Two requests are sent in parallel: add file metadata and upload the file to cloud storage. Both requests originate from client 1.

Upload file metadata

  1. Client app computes the file metadata to be uploaded.

    • File name, file content MD5

    • Number of blocks (assume each block is 4MB) and MD5 values for each block.

  2. Client app sends the metadata to web server.

  3. Web server computes globally unique block IDs for each block.

  4. Web server sends metadata and block IDs to metadata DB change the file upload status to “pending.”

  5. Web server returns the block IDs to client app.

Upload file

  1. Client app request block servers to upload blocks.

  2. Block servers connect to metadata DB to verify permissions.

  3. Block servers verify correctness of MD5 values for each block

  4. Block servers store blocks inside object storage.

Notify other clients (Optional)

  1. Web servers notify notification service that a new file is being added.

  2. The notification service notifies relevant clients (client 2) that a file is being uploaded.

Download flow

  • Download flow is triggered by

    • A file is added or edited elsewhere.

    • User proactively request to sync files

Get notified about updates(Optional)

  1. Notification service informs client app that a file is changed somewhere else.

Fetch metadata

  1. Client app send requests to web servers to download files.

  2. Web servers call metadata DB to fetch metadata of changes and block IDs.

  3. Web servers return block IDs and block servers to client apps.

Fetch files

  1. Client app sends requests to block servers to download blocks.

  2. Block servers fetch metadata from metadata DB and verify permissions.

  3. Block servers fetch blocks from object storage.

  4. Block servers return blocks to client app.

  5. Client app verify MD5 and build the entire file.

Notification flow

  • How does a client know if a file is added or edited by another client?

Notify online and offline client

  • Client online: Notification service will inform client A that changes are made somewhere so it needs to pull the latest data.

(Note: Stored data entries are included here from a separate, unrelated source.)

Calculated properties

## wurtzite InN
DFT (r2SCAN) results
lowest Γ-point phonon frequency excluding acoustic modes (imaginary reported as negative): 87.04 cm^-1

## lonsdaleite (C) (P63/mmc), -1% biaxial strain in the (0001) plane
SCC-DFTB (tight binding) results
lowest Γ-point phonon frequency excluding acoustic modes (imaginary reported as negative): 576.3 cm^-1

## SrFe<sub>2</sub>ZrO<sub>6</sub> (R32, no. 155)
rigid-ion Morse (force field) results
lowest Γ-point phonon frequency excluding acoustic modes (imaginary reported as negative): -237.9 cm^-1

## Sn<sub>2</sub>Si<sub>3</sub>C<sub>5</sub> (Cm, no. 8)
MACE-MPA-0 (machine-learned potential) results
lowest Γ-point phonon frequency excluding acoustic modes (imaginary reported as negative): 106.7 cm^-1

## SnSe, 2D sheet
PW91 results
remark: doubtful: the cell's symmetry or starting geometry may have kept it from a lower structure
lowest Γ-point phonon frequency excluding acoustic modes (imaginary reported as negative): -32.48 cm^-1

## Ta<sub>2</sub>O<sub>5</sub> (Cmmm, no. 65), started as Cmmm
DFT (PBE) results
lowest Γ-point phonon frequency excluding acoustic modes (imaginary reported as negative): -37.79 cm^-1
ε<sub>∞</sub> (isotropic average): 5.354
experiment: Ta2O5 (phase not stated): electronic permittivity = 4.84 (refractive index squared)

## zinc-blende GaAs (F-43m), -4.5% uniaxial strain along [111], other dimensions held
PBE+D3(BJ) results
lowest Γ-point phonon frequency excluding acoustic modes (imaginary reported as negative): 276.7 cm^-1

## PdAu (R-3m, no. 166), +0.8% biaxial strain in the (0001) plane
EAM (force field) results
lowest Γ-point phonon frequency excluding acoustic modes (imaginary reported as negative): 71.44 cm^-1

## D019 Ti<sub>3</sub>Al, +3.6% shear strain between [0001] and [1-100]
DFT (r2SCAN) results
lowest Γ-point phonon frequency excluding acoustic modes (imaginary reported as negative): 154.2 cm^-1

## Ni<sub>2</sub>PCl (P-4m2, no. 115), +3% biaxial strain in the (001) plane, other dimensions held
DFT (PBE) results
lowest Γ-point phonon frequency excluding acoustic modes (imaginary reported as negative): 106.5 cm^-1

## B2 NiAl, +3.6% uniaxial strain along [001], other dimensions held
DFT (PBE) results
lowest Γ-point phonon frequency excluding acoustic modes (imaginary reported as negative): 276.8 cm^-1

## LaBi<sub>2</sub> (Cmmm, no. 65)
MACE-MPA-0 (machine-learned potential) results
lowest Γ-point phonon frequency excluding acoustic modes (imaginary reported as negative): 29.59 cm^-1

## BN, 2D sheet, +1.2% uniaxial strain along a shortest lattice vector
non-SCC DFTB+LJ (tight binding) results
lowest Γ-point phonon frequency excluding acoustic modes (imaginary reported as negative): 708.8 cm^-1

## wurtzite InSb
PBE+D3 results
lowest Γ-point phonon frequency excluding acoustic modes (imaginary reported as negative): 22.47 cm^-1

## CdZn3Te4 (P-43m)
DFT (PBEsol) results
lowest Γ-point phonon frequency excluding acoustic modes (imaginary reported as negative): 42.73 cm^-1
birefringence Δn (n<sub>e</sub> − n<sub>o</sub>): 0.000

## Li<sub>6</sub>O<sub>2</sub>ClBr (P4/mmm, no. 123), +3.6% uniaxial strain along [001], other dimensions held
DFT (PBE) results
lowest Γ-point phonon frequency excluding acoustic modes (imaginary reported as negative): 99.63 cm^-1
ε<sub>∞</sub> (isotropic average): 3.352
mean long-wavelength refractive index: 1.831
birefringence Δn (n<sub>e</sub> − n<sub>o</sub>): 0.008

## B<sub>2</sub>AsSb (P3m1, no. 156)
r2SCAN+rVV10 results
lowest Γ-point phonon frequency excluding acoustic modes (imaginary reported as negative): 110.6 cm^-1

## HfTiO<sub>4</sub> (I-4m2, no. 119), +2.4% biaxial strain in the (001) plane, other dimensions held
DFT (PBEsol) results
lowest Γ-point phonon frequency excluding acoustic modes (imaginary reported as negative): -214.3 cm^-1
ε<sub>∞</sub> (isotropic average): 5.475
mean long-wavelength refractive index: 2.340
birefringence Δn (n<sub>e</sub> − n<sub>o</sub>): -0.132
experiment: HfTiO4 (orthorhombic, Pbcn): refractive index = 2.2 (film, at 550 nm, annealed, XPS Hf:Ti 0.38:0.62)

## InGa7Te3Se5 (P3m1)
PET-MAD-S 1.6+D3(BJ) (machine-learned potential) results
lowest Γ-point phonon frequency excluding acoustic modes (imaginary reported as negative): 12.04 cm^-1

## NbCrN2 (P3m1)
PET-OMat-S (machine-learned potential) results
lowest Γ-point phonon frequency excluding acoustic modes (imaginary reported as negative): 127.1 cm^-1

## KMgBO<sub>3</sub> (P6<sub>3</sub>/mmc, no. 194)
r2SCAN+rVV10 results
lowest Γ-point phonon frequency excluding acoustic modes (imaginary reported as negative): 139.2 cm^-1

## YHfN<sub>2</sub> (P4/mmm, no. 123)
PET-OMat-S (machine-learned potential) results
lowest Γ-point phonon frequency excluding acoustic modes (imaginary reported as negative): 169.8 cm^-1

## Ti2CdPb (Pmmm), +1.5% biaxial strain in the (001) plane, other dimensions held
PET-OMAD-S (machine-learned potential) results
lowest Γ-point phonon frequency excluding acoustic modes (imaginary reported as negative): 66.05 cm^-1

## Ga<sub>3</sub>AlN<sub>2</sub>P<sub>2</sub> (P3m1, no. 156)
DFT (PBEsol) results
lowest Γ-point phonon frequency excluding acoustic modes (imaginary reported as negative): 64.40 cm^-1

DFT results

We ran PBEsol+DMFT on hexagonal ZrMn₆AlIn₄Sn in P6̄m2, #187 and found that its highest long-lived on-site d-electron moment in the paramagnetic (PM) phase is 3.277 μB and its largest instantaneous d-shell moment m_inst is 3.496 μB. We ran PBEsol+DMFT on V substituting for Pd in PdAl in P213 (12.5% V) and found that its highest long-lived on-site d-electron moment in the paramagnetic (PM) phase is 3.075 μB and its largest instantaneous d-shell moment m_inst is 3.338 μB. When the neutral v_Sc defect in cubic Sc₂Co₆B in Fm3̄m, #225 (36-site supercell) is calculated with PBEsol+DMFT, the highest long-lived on-site d-electron moment in the paramagnetic (PM) phase is 0.438 μB and the largest instantaneous d-shell moment m_inst is 1.486 μB. When VMo3N4 in P-6m2 is calculated with PBEsol+DMFT, the highest long-lived on-site d-electron moment in the paramagnetic (PM) phase is 0.065 μB and the largest instantaneous d-shell moment m_inst is 1.673 μB. When the Fe_Ni defect in rhombohedral NiSnO₃ (nickel stannate) in R3c, #161 (site fraction 1/8) is calculated with PBEsol+DMFT, the highest long-lived on-site d-electron moment in the paramagnetic (PM) phase is 3.827 μB and the largest instantaneous d-shell moment m_inst is 3.849 μB. We ran PBEsol+DMFT on the K_Cs defect in monoclinic Cs₂Co₃S₄ in C2/m, #12 (site fraction 1/8) and found that its highest long-lived on-site d-electron moment in the paramagnetic (PM) phase is 2.808 μB and its largest instantaneous d-shell moment m_inst is 2.846 μB. We ran PBEsol+DMFT on Cd substituting for Pd in PdNi7 in Fm-3m (1 in 4) and found that its highest long-lived on-site d-electron moment in the paramagnetic (PM) phase is 0.375 μB and its largest instantaneous d-shell moment m_inst is 1.043 μB. When the Mg_Cr defect in rock-salt chromium mononitride in Fm3̄m, #225 (site fraction 1/16) is calculated with PBEsol+DMFT (remark: not the ground state), the highest long-lived on-site d-electron moment in the paramagnetic (PM) phase is 2.591 μB and the largest instantaneous d-shell moment m_inst is 2.866 μB. When a (101̄0)-oriented surface of hexagonal TaFeGe in P6̄2m, #189 (slab thickness = 5.4 Å) is calculated with PBEsol+DMFT, the highest long-lived on-site d-electron moment in the paramagnetic (PM) phase is 1.730 μB and the largest instantaneous d-shell moment m_inst is 2.287 μB. We ran PBEsol+DMFT on a neutral In vacancy in Y6FeIn2 in P-62m (27-atom cell) and found that its highest long-lived on-site d-electron moment in the paramagnetic (PM) phase is 0.260 μB and its largest instantaneous d-shell moment m_inst is 1.804 μB. When the Ta_V defect in cubic VNi₃Se₄ in P4̄3m, #215 (site fraction 1/4) is calculated with PBEsol+DMFT, the highest long-lived on-site d-electron moment in the paramagnetic (PM) phase is 0.300 μB and the largest instantaneous d-shell moment m_inst is 1.827 μB. When monoclinic Ni₆V₆O₂₀Cl in C2, #5 is calculated with PBEsol+DMFT, the highest long-lived on-site d-electron moment in the paramagnetic (PM) phase is 1.876 μB and the largest instantaneous d-shell moment m_inst is 1.917 μB. We ran PBEsol+DMFT on a neutral V vacancy in VNi6Si in P4/mmm (32-atom cell) and found that its highest long-lived on-site d-electron moment in the paramagnetic (PM) phase is 0.095 μB and its largest instantaneous d-shell moment m_inst is 1.882 μB. We ran PBEsol+DMFT on rhombohedral Pt₃Ni₅ in R3m, #160 and found that its highest long-lived on-site d-electron moment in the paramagnetic (PM) phase is 0.472 μB and its largest instantaneous d-shell moment m_inst is 1.065 μB. When tetragonal Co₃Ga₂Al in P4/mmm, #123 is calculated with PBEsol+DMFT, the highest long-lived on-site d-electron moment in the paramagnetic (PM) phase is 0.221 μB and the largest instantaneous d-shell moment m_inst is 1.373 μB. We ran PBEsol+DMFT on the W_Mo defect in hexagonal Zn₂Mo₃O₈ in P6₃mc, #186 (site fraction 1/6) (remark: doubtful: this method may have relaxed the cell to another structure than the given one) and found that its highest long-lived on-site d-electron moment in the paramagnetic (PM) phase is 0.046 μB and its largest instantaneous d-shell moment m_inst is 1.583 μB. We ran PBEsol+DMFT on a (100)-oriented surface of tetragonal TbRu₂P₂ in I4/mmm, #139 (slab thickness = 6.0 Å) and found that its highest long-lived on-site d-electron moment in the paramagnetic (PM) phase is 0.110 μB, its largest instantaneous d-shell moment m_inst is 1.451 μB and its quasiparticle mass renormalization is 1.115. When W substituting for Ta (14-fold site) in Ta6MnAl6 in R-3m (1 in 24) is calculated with PBEsol+DMFT (remark: not the ground state), the highest long-lived on-site d-electron moment in the paramagnetic (PM) phase is 2.451 μB and the largest instantaneous d-shell moment m_inst is 2.858 μB. When tetragonal MnFe₆Co in I4/mmm, #139 is calculated with PBEsol+DMFT, the highest long-lived on-site d-electron moment in the paramagnetic (PM) phase is 2.828 μB and the largest instantaneous d-shell moment m_inst is 3.228 μB. We ran PBEsol+DMFT on a (100)-oriented surface of tetragonal Rb₂NaMnF₆ in I4/mmm, #139 (slab thickness = 5.9 Å) and found that its highest long-lived on-site d-electron moment in the paramagnetic (PM) phase is 3.919 μB and its largest instantaneous d-shell moment m_inst is 3.968 μB. When Sn substituting for Fe (next to 2 Fe and 6 Si) in Fe2Si in P-3m1 (1 in 24) is calculated with PBEsol+DMFT, the highest long-lived on-site d-electron moment in the paramagnetic (PM) phase is 2.302 μB and the largest instantaneous d-shell moment m_inst is 2.573 μB. We ran PBEsol+DMFT on orthorhombic Sr₄RuFeO₈ in Cmmm, #65 and found that its highest long-lived on-site d-electron moment in the paramagnetic (PM) phase is 3.970 μB and its largest instantaneous d-shell moment m_inst is 4.081 μB. When a (0001) surface slab of Ti₆Al₂O (about 9 Å thick, orientation given in the ordered crystal's axes, with zirconium in place of the outermost titanium) is calculated with PBEsol+DMFT, the highest long-lived on-site d-electron moment in the paramagnetic (PM) phase is 0.194 μB, the largest instantaneous d-shell moment m_inst is 1.636 μB and the quasiparticle mass renormalization is 1.077. We ran PBEsol+DMFT on the neutral Co_Y defect in orthorhombic LaYCo₂ in Amm2, #38 (28-site supercell) and found that its highest long-lived on-site d-electron moment in the paramagnetic (PM) phase is 1.432 μB and its largest instantaneous d-shell moment m_inst is 1.808 μB.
Calculated properties

Q: What does ωB97M-V/SMD//B3LYP-D4 with no outer waters give for the aqueous conversion of [La(C2H4O7P2)(H2O)5]⁻ (distorted dodecahedral, singlet, ligand bound by 3 phosphoryl O, protonated at alcohol O) to [La(C2H5O7P2)(OH)(H2O)6]⁻ (capped square antiprismatic, singlet, ligand bound by 2 phosphoryl O, protonated at alcohol O and phosphoryl O) (balanced by liquid water; ligand, in any protonation state: 1-hydroxyethane-1,1-diphosphonate) (remark: not checked against measurements)?
A: The standard Gibbs energy change at 25 °C is 29.1 kJ mol⁻¹.

Q: What does PBEsol at r²SCAN's lattice give for the (V(N)–Hᵢ) defect complex in α-gallium(III) nitride (Cs-symmetric defect, net charge 0)?
A: The ⟨d(H–Ga)⟩ over 2 Ga neighbors of the defect H is 1.678 Å.

Task: estimate the transition-state theory on HSE06-D3(BJ)//r²SCAN+rVV10 result for the reaction O-MoCl4* + BEt3 → O-MoEtCl3* + BEt2Cl (ligand swap with a co-reactant; following O-H* + MoCl5 → O-MoCl4* + HCl; the grafted Mo is bonded to one O of the surface) on alpha-cristobalite SiO₂ (101) surface, single silanol coverage 4.9 /nm² (A = 1.63 nm² per surface cell) (remark: not checked against measurements).
Answer: log10 of the rate coefficient in s⁻¹ for crossing the barrier out of the adsorbed state at 100 °C -0.2, log10 of the rate coefficient in s⁻¹ for crossing the barrier out of the adsorbed state at 200 °C 2.1, log10 of the rate coefficient in s⁻¹ for crossing the barrier out of the adsorbed state at 300 °C 3.5 and log10 of the rate coefficient in s⁻¹ for crossing the barrier out of the adsorbed state at 400 °C 4.6

Task: estimate the transition-state theory on optB88-vdW//r²SCAN+rVV10 (no better than guessing on published processes) result for the initial uptake of bis(2,4-dimethylpentadienyl)ruthenium after the inhibitor (dimethylamino)trimethylsilane (100 Pa; a full layer wherever it stays) on uncovered Ru(0001) compared with a SiOCH surrogate, methylated amorphous SiO₂ carrying 2.8 Si-bound CH₃ and 1.4 OH per nm² (precursor pressure of 10 Pa) (remark: r2SCAN+rVV10 missed its lab check on sticking probabilities; first steps on ideal surfaces, not a film's selectivity; one patch of a glass that a learned potential made; the slab may have a lower form; this approach missed its lab check on selectivity; uptake on Ru(0001) may be too high).
Answer: log10 of the uptake selectivity for Ru(0001) over SiOCH (ratio of rates) at 150 °C -1.2, log10 of the uptake selectivity for Ru(0001) over SiOCH (ratio of rates) at 250 °C -1.3 and log10 of the uptake selectivity for Ru(0001) over SiOCH (ratio of rates) at 350 °C -1.4

Task: estimate the r²SCAN-D4//ωB97X-D3(BJ) result for the oxidative addition reaction Ir(acac)(CO) + SiH₄ → IrH(SiH₃)(acac)(CO) in the gas phase (acac: acetylacetonate) (remark: the same calculation in ωB97M-V missed its lab check on transition metals' reaction enthalpies).
Answer: reaction enthalpy ΔH_r (298 K) -255.3 kJ mol⁻¹

Q: What does r²SCAN+rVV10 give for a free-standing (100) film of 6 cation layers cut from rutile (P42/mnm) TiO2 (2×2 cell, with 8 H2O taken up on each face per 54 Å² cell) (remark: not checked against measurements)?
A: The average bond length d_avg of surface O coordinated to 2 metal atoms is 1.87 Å, the ⟨q_Bader⟩ of surface O_2c is -1.13 e, the average bond length d_avg of surface O coordinated to 3 metal atoms is 1.97 Å, the ⟨q_Bader⟩ of surface O_3c is -1.19 e, the mean cation–OH bond distance for 1-fold coordinated OH at the surface is 1.94 Å and the average Bader charge on surface OH species coordinated to 1 metal atom is -0.62 e.

Task: estimate the r²SCAN-D4//PBE0-D3(BJ) result for the gas-phase reaction Ge(NEt2)4 + H2S → Ge(NEt2)3(SH) + HNEt2 (remark: not checked against measurements; a lower saddle may have been missed; the barrier from the reactants' complex may be much higher).
Answer: one-step enthalpic barrier at 298 K, measured from the isolated reactants 85.4 kJ mol⁻¹

Q: What does optB88-vdW//rev-vdW-DF2 give for HBr* dissociation to Br* and H* on the Al-terminated Al₃Ti(110) surface (remark: not checked against measurements)?
A: The energy of reaction with all species adsorbed separately is -1.43 eV.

  • Client offline: while a file is changed by another client, data will be saved to the cache. When the offline client is online again, it pulls the latest changes.

Long polling vs websockets

  • Even though both options work well, we opt for long polling for the following two reasons:

    • Communication for notification service is not bi-directional. The server sends information about file changes to the client, but not vice versa.

    • WebSocket is suited for real-time bi-directional communication such as a chat app.